EXERCISE OBJECTIVE => If a line of the records contains the string "found", copy it out.

[Records excerpted from a collection]
*** Block opens ***

When PbSnSSe (space group R3m, no. 160) ((0001) in-plane biaxial strain of +2.4%, no out-of-plane cell relaxation) is calculated with HSE06 (remark: doubtful: the cells may differ in a second way, such as a distortion that only some of them made, so their differences needn't come from the stated change), the calculated band gap is 0.66 eV.
We ran HSE12s on intermetallic Ta3VRh4 (space group I4/mmm, no. 139) and found that its calculated band gap is 0.00 eV.
We ran PBEsol on the niobium germanide Nb2Ge3 (space group I4/mmm, no. 139) (same cell size and shape as W2Ge3) and found that its calculated band gap is 0.00 eV.
When the tantalum tungsten molybdenum arsenide TaWMo2As4 (space group Pmm2, no. 25) (same cell size and shape as TaWMo2P4) is calculated with AM05, the calculated band gap is 0.00 eV.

CsCl-type NiAl(110) / one sheet of 2H-TaS2 / CsCl-type NiAl(110) junction, listed bottom to top, matched 4:5:4 in surface cells, largest strain 1.4%, twist angles 25° then 25° between close-packed rows of neighbouring layers, using the sheet's zigzag rows by r2SCAN+rVV10 (remark: an idealized interface) -> area-normalized net Bader charge of the bottom NiAl slab 3.4 e/nm², net Bader charge per area of the 2H-TaS2 -6.9 e/nm², net Bader charge per unit area of the upper NiAl 3.4 e/nm²
CsCl-type NiAl(110) / about 5 Å of melt-quenched TaN / CsCl-type NiAl(110) junction, lowest total energy among 3 small samples, stack order bottom → top, close-packed rows aligned parallel by r2SCAN (remark: a learned potential made the glass; the film has reacted with the leads) -> area-normalized net Bader charge of the bottom NiAl slab 0.4 e/nm², net Bader charge of the TaN normalised by interface area 0.0 e/nm², net Bader charge per unit area of the upper NiAl -0.4 e/nm²
CsCl-type NiAl(110) / Al-terminated θ-CuAl2(110) junction, bottom-up layer order, 7:4 surface-cell ratio, up to 2.6% applied strain, close-packed rows parallel by r2SCAN (remark: an idealized interface; a lower structure may exist) -> area-normalized net Bader charge of the bottom NiAl slab -0.6 e/nm², net Bader charge per unit area of the upper CuAl2 0.6 e/nm²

Simulation summary

SiC$_2$N$_4$ [P$\bar{4}$]; r2SCAN, of the electrons alone; optical birefringence 0.319; refractive index n 1.609
Be$_2$Na$_2$O$_3$ [C2/m], temperature: 300; Boltzmann equation in PET-MAD, on a structure that the potential relaxed and DFT didn't; coherence fraction κ$_C$/κ$_L$ at 300 K (MLIP, BTE) 4 %; four-phonon scattering rate normalized to the total rate for heat-carrying phonons at 300 K (BTE with MLP force constants) 10 %; MFP below which phonons contribute 50% of κ$_{lat}$ at 300 K (ML potential, BTE) 9.3 nm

*** Block closes ***

ANSWER SPACE =>
We ran HSE12s on intermetallic Ta3VRh4 (space group I4/mmm, no. 139) and found that its calculated band gap is 0.00 eV.
We ran PBEsol on the niobium germanide Nb2Ge3 (space group I4/mmm, no. 139) (same cell size and shape as W2Ge3) and found that its calculated band gap is 0.00 eV.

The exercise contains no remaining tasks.